■ **Brief**
Among the entries below, only the lines starting at the one with "tetragonal Sr2CaZr2O7; I4mm;" and ending at the one with "compound, method, remark, result", both included, are to be printed exactly.

[Saved data entries]
Start of Block

{"formula": "Zr3PtSe8", "sg": "P-3m1", "case": "at 6 GPa", "xc": "HSE06+D3(BJ)", "volume [Å^3/atom]": 20.6}
{"formula": "Tl3VS4", "sg": "I-43m", "xc": "DFT (PBEsol)", "volume [Å^3/atom]": 25.7, "experiment": "volume = 26.41 Å³/atom (diffraction)"}
{"formula": "MnCo2Al", "sg": "Fm-3m", "case": "+0.8% biaxial strain in the (001) plane", "xc": "HSE12s", "remark": "doubtful", "volume [Å^3/atom]": 14.4}
{"formula": "BaCdCO3F2", "sg": "P6_3/m", "xc": "DFT (PBEsol)", "volume [Å^3/atom]": 13.2}
{"formula": "VNi", "sg": "P4/mmm", "xc": "HISS+SOC", "volume [Å^3/atom]": 11.4}
{"formula": "VReS3Te", "sg": "P3m1", "xc": "r²SCAN+D3(BJ)", "volume [Å^3/atom]": 18.3}
{"formula": "ZrSc5Ru2Pt4", "sg": "I4/mmm", "xc": "r2SCAN meta-GGA", "volume [Å^3/atom]": 17.4}
{"formula": "Rb2Ra2SO2", "sg": "C2/m", "xc": "HSE06 hybrid DFT", "volume [Å^3/atom]": 32.5}
{"formula": "TeSbI", "sg": "P3m1", "xc": "r²SCAN+D3(BJ)", "volume [Å^3/atom]": 36.5, "experiment": "TeSbI (C2/m): volume = 34.63 Å³/atom (diffraction)"}
{"formula": "Ba3Hf2O7", "sg": "I4/mmm", "xc": "HSE06 hybrid DFT", "volume [Å^3/atom]": 15.8}
{"formula": "HfGe2", "sg": "P6_222", "xc": "r²SCAN+SOC", "volume [Å^3/atom]": 17.6, "experiment": "HfGe2 (Cmcm): volume = 18.03 Å³/atom (diffraction)"}
{"formula": "MgZnNa2F6", "sg": "Fm-3m", "xc": "DFT-LDA", "volume [Å^3/atom]": 11.6}
{"formula": "IBr", "sg": "P2_1/c", "case": "at 4 GPa", "xc": "rVV10", "volume [Å^3/atom]": 31.0}
{"formula": "Zn2Cd4SeTe5", "sg": "P3m1", "case": "biaxial ε_∥ = +1.5%, (0001) plane", "xc": "Stillinger-Weber (force field)", "volume [Å^3/atom]": 31.5}
{"formula": "LaV2Si2C", "sg": "P4/mmm", "xc": "PET-OMAD-S (machine-learned potential)", "volume [Å^3/atom]": 15.0}
{"formula": "Cs2K2OIBr", "sg": "I4mm", "xc": "MACE-MPA-0 (machine-learned potential)", "volume [Å^3/atom]": 39.7}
Simulation summary

crystal & symmetry & method & K_0 [GPa] \\
\hline
Sc2NiAg & No. 123 & DFT-PBEsol & 102 \\
Nb3Rh & No. 225 & PET-OMAD-S (machine-learned potential) & 192 \\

Simulation summary

formula  symmetry  system  functional  remark  result
triclinic In5AlP2As4  P1, No. 1  tin atom occupying an indium lattice site (Sn_{In}) (site 1 of 5), 1-in-15 replacement  MS1  -  calculated largest E_g near the Fermi energy 0.441 eV; calculated ε(lowest unoccupied) − ε(highest occupied) 0.000 eV
rhombohedral VRuCoSi3  R3m, No. 160  palladium atom occupying a ruthenium lattice site (Pd_{Ru}), 1-in-4 replacement  LDA  doubtful: it includes the strain energy of another functional's geometry  substitutional energy -0.06 eV
(10-10)-oriented rhombohedral Rb2AuCl surface  R-3m, No. 166  t_film = 5.4 Å  optB88-vdW  -  E_vac − E_VBM 4.70 eV
rhombohedral SrLa3Rh8  R3m, No. 160  neutral missing rhodium atom (v_{Rh}) (site 4 of 4), 36-site supercell, all Δμ = 0 relative to the elemental phases  GAM  doubtful: it includes the strain energy of another functional's geometry  energy of formation 1.97 eV
AlBP2  Pmn21  neutral P vacancy (4-fold site), 32-atom cell, from the pure elements  HSE06  doubtful: it includes the strain energy of another functional's geometry  energy of formation 2.41 eV
(110)-oriented monoclinic HgZn2S3 surface  P2_1, No. 4  t_film = 11.4 Å  HISS  -  CBM depth below vacuum 3.87 eV
ZnTiN2  Pna21  In substituting for Ti, 1 in 8  r²SCAN  -  substitutional energy 5.74 eV
(100)-oriented tetragonal RhCu2In surface  I-4m2, No. 119  t_film = 7.8 Å  GAM  -  vacuum work function 4.21 eV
First-principles data

At the OFR2 level, Ta$_{12}$AlSi$_{5}$C$_{6}$ (P$\bar{6}$2m) shows a N(E) within ~0.4 eV of E$_{F}$ of 0.351 states/eV per atom.
At the r2SCAN+D4 level, C$_{11}$H$_{13}$ClN$_{2}$O (P$\bar{1}$) (remark: doubtful) shows a m$_{h}$* (harmonic average over directions) of 5.492 m_e.
At the PET-OMAD-S (machine-learned potential) level, CaGeTe2 (P4/mmm) shows a c$_{44}$ of 13.99 GPa, an isotropic Poisson ratio (VRH) of 0.234, a speed of sound (longitudinal, polycrystalline) of 3.738 km/s, a transverse elastic wave velocity in the polycrystal of 2.203 km/s and a Θ$_{D}$ (elastic) of 237.6 K.
According to DFT-HSE06, carbon diselenide (CSe$_{2}$) (Pa$\bar{3}$) (pressure: 1.5 GPa) has an electron effective mass m* of 1.38 m_e.
At the DFT-PBEsol level, HfTi$_{2}$Zn$_{2}$Al$_{2}$ (C2/m) (biaxial ε$_{∥}$ = +1.5%, (001) plane) shows a cell volume per atom of 16.3 A^3/atom.
At the PET-OMat-S (machine-learned potential) level, AgCo3Al4 (P4/mmm) (remark: without LO-TO splitting) shows a highest Γ-point phonon frequency of 377 cm^-1.
According to DFT-r2SCAN, Rh$_{3}$Co$_{2}$ (Cmmm) has a net magnetization of 1.35 μB/atom.
According to vdW-DF3-opt2, Pb$_{6}$IrO (P$\bar{3}$1m) has a cell volume per atom of 26.1 A^3/atom.
According to r2SCAN+D3(BJ), Ti$_{4}$SnS$_{7}$Se$_{3}$ (P3m1) (with the lattice vectors of Hf$_{4}$SnS$_{7}$Se$_{3}$) has a mean distance to the closest neighbouring atom of 2.519 Å and a ⟨d⟩ from the Ti site to its 6 NNs of 2.509 Å.
At the PBE0@PBE level, an isolated sheet of Sn$_{2}$SSe shows an ionization potential (IP) of 4.69 eV.
At the DFT-PBEsol level, ZrCo$_{6}$Pt$_{4}$Si$_{2}$ (P$\bar{6}$m2) shows a net magnetization of 0.63 μB/atom.
In experiments on ScCo2Sn (Fm-3m), the ordered moment is 0.55 μB (for Co, magnetization at 5 K). At the DFT-HSE06 level, ScCo$_{2}$Sn (P4/mmm) (P4/mmm chemical order, 33% hetero-pairs) shows a N(E) within ~0.4 eV of E$_{F}$ of 0.425 states/eV per atom, a spin polarization near E$_{F}$ of -9.81 % and a max. atomic spin moment m$_{s}$ of 1.340 Bohr magnetons.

Calculated properties

According to vdW-DF-C09, HgCuAs in No. 129 (under 1.5 GPa) has a density of states within about 0.2 eV of the Fermi energy of 0.333 states/eV per atom. At the LDA level, B6N5P in Cm shows a calculated band gap of 1.31 eV. At the PET-MAD-S 1.6 (machine-learned potential) level, Ta2CuAl5 in No. 123 shows a wavenumber of the lowest-lying optical phonon at the Brillouin zone centre (negative if imaginary) of 72.23 cm-1. According to PBE, Mg3N2O8 in No. 14 (ε_[001] = -1%, uniaxial) has a first-shell Mg bond distance (max.) of 2.166 Å and an average transverse strain of 0.198 %.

compound; symmetry; method; average volume per atom [Å^3/atom]; lab value
chalcopyrite CuGaSe2; I-42d; PET-OMAD-S+D3(BJ) (machine-learned potential); 20.8; volume 21.76 Å³/atom (293 K, diffraction)
tetragonal Sr2CaZr2O7; I4mm; SevenNet-0 (machine-learned potential); 15.2; -
rhombohedral Cu3InAlO6; R3m; PBEsol; 11.2; -
hexagonal Au2AgPd; P-6m2; SevenNet-l3i5 (machine-learned potential); 17.4; -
compound, method, remark, result
F-43m AlAs(111)A on P-3m1 La2O2S(0001), r²SCAN+rVV10, -, interface separation energy 1.83 J m⁻²; closest atomic contact across the interface 1.84 Å; interface dipole potential 1.94 eV
CoGe2(110) (Cmce) on CoB(110) (Pnma), r²SCAN+rVV10, -, interface separation energy 3.83 J m⁻²; closest atomic contact across the interface 1.95 Å; interfacial contact potential -0.59 eV
P21/c Pd7Se2(100) on P63/mmc WS2(0001), r²SCAN+rVV10, this method failed a lab check: work of separation, interface separation energy 0.87 J m⁻²
LaCuOS(001) (P4/nmm) on Ba3P2O8(0001) (R-3m), r²SCAN+rVV10, -, interface separation energy 0.77 J m⁻²; closest atomic contact across the interface 2.06 Å; interface dipole potential 2.58 eV
Cu2ZnSiTe4(001) (I-42m) on Pb2ZrTiO6(110) (I4mm) [perovskite (100)], r²SCAN+rVV10, -, interface separation energy 0.92 J m⁻²; closest atomic contact across the interface 1.92 Å; interface dipole potential 0.24 eV
ZnSnF6(01-12) (R-3) on SiC(110) (F-43m), r²SCAN+rVV10, -, interface separation energy 1.71 J m⁻²; closest atomic contact across the interface 1.65 Å; interface dipole potential 0.23 eV
La-terminated X1 oxyorthosilicate-structured La2SiO5(010) covered by Re(0001), r²SCAN+rVV10, this method failed a lab check: a work of adhesion's change between two substrates, work of interfacial separation per unit area 1.26 J m⁻²; work of adhesion (capped at twice the metal surface energy) 1.26 J m⁻²; contact angle θ 127 deg
zircon-structured YPO4(100) covered by Co(0001), r²SCAN+rVV10, this method failed a lab check: a work of adhesion's change between two substrates, work of interfacial separation per unit area 0.91 J m⁻²; work of adhesion (capped at twice the metal surface energy) 0.91 J m⁻²; contact angle θ 130 deg
LaRh(010) (Cmcm) on ZnGeAs2(100) (I-42d), r²SCAN+rVV10, this method failed a lab check: work of separation, interface separation energy 1.91 J m⁻²
BaAg5(10-10) (P6/mmm) on WSi2(101) (I4/mmm), r²SCAN+rVV10, -, interface separation energy 1.94 J m⁻²; closest atomic contact across the interface 2.54 Å; interfacial contact potential -2.37 eV
CaGe2O5(010) (P-1) on K2Pt(111) (Fm-3m), r²SCAN+rVV10, -, interface separation energy 0.65 J m⁻²; closest atomic contact across the interface 2.50 Å; interface dipole potential 1.89 eV
MgV2O6(001) (C2/m) on GeTe(11-20) (R3m), r²SCAN+rVV10, -, interface separation energy 0.55 J m⁻²; closest atomic contact across the interface 1.81 Å; interface dipole potential -0.33 eV
MnTiO3(10-14) (R-3) on NdAlO3(11-20) (R-3c), r²SCAN+rVV10, -, interface separation energy 1.92 J m⁻²; closest atomic contact across the interface 1.95 Å; interface dipole potential 0.31 eV
Ru4Si3(001) (Pnma) on Cu3Al(001) (Pmmn), r²SCAN+rVV10, -, interface separation energy 4.04 J m⁻²; closest atomic contact across the interface 2.39 Å; interfacial contact potential 0.06 eV
Mg2V2O7(001) (P-1) on MnS(100) (Fm-3m), r²SCAN+rVV10, -, interface separation energy 0.48 J m⁻²; closest atomic contact across the interface 2.08 Å; interface dipole potential -0.13 eV
Cu(111) on W2B(101) (CuAl2 structure), r²SCAN+rVV10, -, work of interfacial separation per unit area 3.96 J m⁻²; work of adhesion (capped at twice the metal surface energy) 3.71 J m⁻²; contact angle θ 0 deg; metal–substrate distance 1.72 Å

Computed values

Crystal; Space group; Case; Theory; Remark; Isotropic ²⁷Al HFCC [MHz]; b(²⁷Al) = (A_∥ − A_iso)/2 [MHz]
α-Al2O3; R-3c; interstitial H next to interstitial H, charge +1, spin 1/2, about C1 symmetry, nucleus: Al with 6 O at 1.90 to 1.93 Å and 1 H at 1.98 Å, 1.98 Å from the atom with the most spin; DD-PBE0 on HSE06 geometries; "this charge is never the stable one; the isotropic part lacks core polarization"; -23.4; 1.22
AlN (aluminium nitride); -; Al vacancy defect (Vac_Al), charge -1, spin 1, about Cs symmetry, nucleus: Al with 4 N at 1.87 to 1.89 Å, 1.87 Å from the atom with the most spin, mean of 2 alike; HSE06; the isotropic part lacks core polarization; -14.3; 0.58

Calculated properties

tetragonal Al3 Au4 Ge1 Sr2 [P-4m2], As substituting for Ge, 1 in 4 by PBEsol => density of states within about 0.4 eV of the Fermi level 0.426 states/eV per atom
trigonal dimolybdenum carbide [P-31m], Re substituting for Mo, 1 in 18 by HSE06 => density of states within about 0.4 eV of the Fermi level 0.508 states/eV per atom
hexagonal Pt1 Sc6 Se2 [P-62m] by PBEsol => density of states within about 0.4 eV of the Fermi level 1.069 states/eV per atom
tetragonal Cd1 F6 K2 Na1 [I4/m], Al substituting for Cd, 1 in 4 by r2SCAN (remark: doubtful: the average over energy may be far from the value at the Fermi level itself, and can even change the other way) => density of states within about 0.4 eV of the Fermi level 0.469 states/eV per atom
tetragonal Ge4 La2 Mg1 Rh3 [P-4m2] by optB88-vdW => density of states within about 0.4 eV of the Fermi level 0.611 states/eV per atom
monoclinic C1 N3 Nb1 W3 [Cm], Bi substituting for W (next to 1 C and 5 N), 1 in 9 by r2SCAN+SOC => density of states within about 0.4 eV of the Fermi level 0.304 states/eV per atom
trigonal Cr1 Ga2 Nb6 [P31m], Cd substituting for Ga, 1 in 6 by r2SCAN+SOC => density of states within about 0.4 eV of the Fermi level 0.844 states/eV per atom
orthorhombic Mo1 S8 Ti1 W2 [Pmm2] by HSE06 => density of states within about 0.4 eV of the Fermi level 0.163 states/eV per atom
rhombohedral Al8 C11 Cl1 Ta4 Ti16 [R3m] by OFR2 => density of states within about 0.4 eV of the Fermi level 0.377 states/eV per atom
monoclinic iridium [C2/m] by optB88-vdW => density of states within about 0.4 eV of the Fermi level 1.048 states/eV per atom
WNi7 [P-6m2], neutral Ni vacancy (site 3 of 3), 24-atom cell by r2SCAN (remark: doubtful: the average over energy may be far from the value at the Fermi level itself, and can even change the other way) => density of states within about 0.4 eV of the Fermi level 1.235 states/eV per atom
rhombohedral C5 Hf2 Nb2 Ti1 [R3m], neutral Nb vacancy (site 1 of 2), 40-atom cell by HSE06 => density of states within about 0.4 eV of the Fermi level 0.211 states/eV per atom
CsNaHgF6 [P312], neutral O interstitial, 27-atom cell by r2SCAN => density of states within about 0.4 eV of the Fermi level 0.397 states/eV per atom
ω-titanium by PBEsol => density of states within about 0.4 eV of the Fermi level 1.148 states/eV per atom
tetragonal Ga4 Mn1 Pt3 Y2 [P-4m2] by r2SCAN => density of states within about 0.4 eV of the Fermi level 0.529 states/eV per atom, spin polarisation near the Fermi level -2.55 %, largest spin moment on one atom 3.575 μB
monoclinic B8 Mn1 W3 [Pm] by PBEsol => density of states within about 0.4 eV of the Fermi level 0.332 states/eV per atom, spin polarisation near the Fermi level 3.35 %, largest spin moment on one atom 0.850 μB, energy of mixing from MnB2 and WB2 in the R-3m structure 21.03 meV/atom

Within r2SCAN, Ca2Pt4Ge3Sb (P-4m2) is found to have a resistivity times mean free path along worst axis of 79.4 ×10⁻¹⁶ Ω m².

Within r²SCAN+rVV10, rhombohedral La4Y3MgTe8 (R-3m) is found to have a resistivity times mean free path along worst axis of 21.5 ×10⁻¹⁶ Ω m².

End of Block

■ **Task answer**
tetragonal Sr2CaZr2O7; I4mm; SevenNet-0 (machine-learned potential); 15.2; -
rhombohedral Cu3InAlO6; R3m; PBEsol; 11.2; -
hexagonal Au2AgPd; P-6m2; SevenNet-l3i5 (machine-learned potential); 17.4; -
compound, method, remark, result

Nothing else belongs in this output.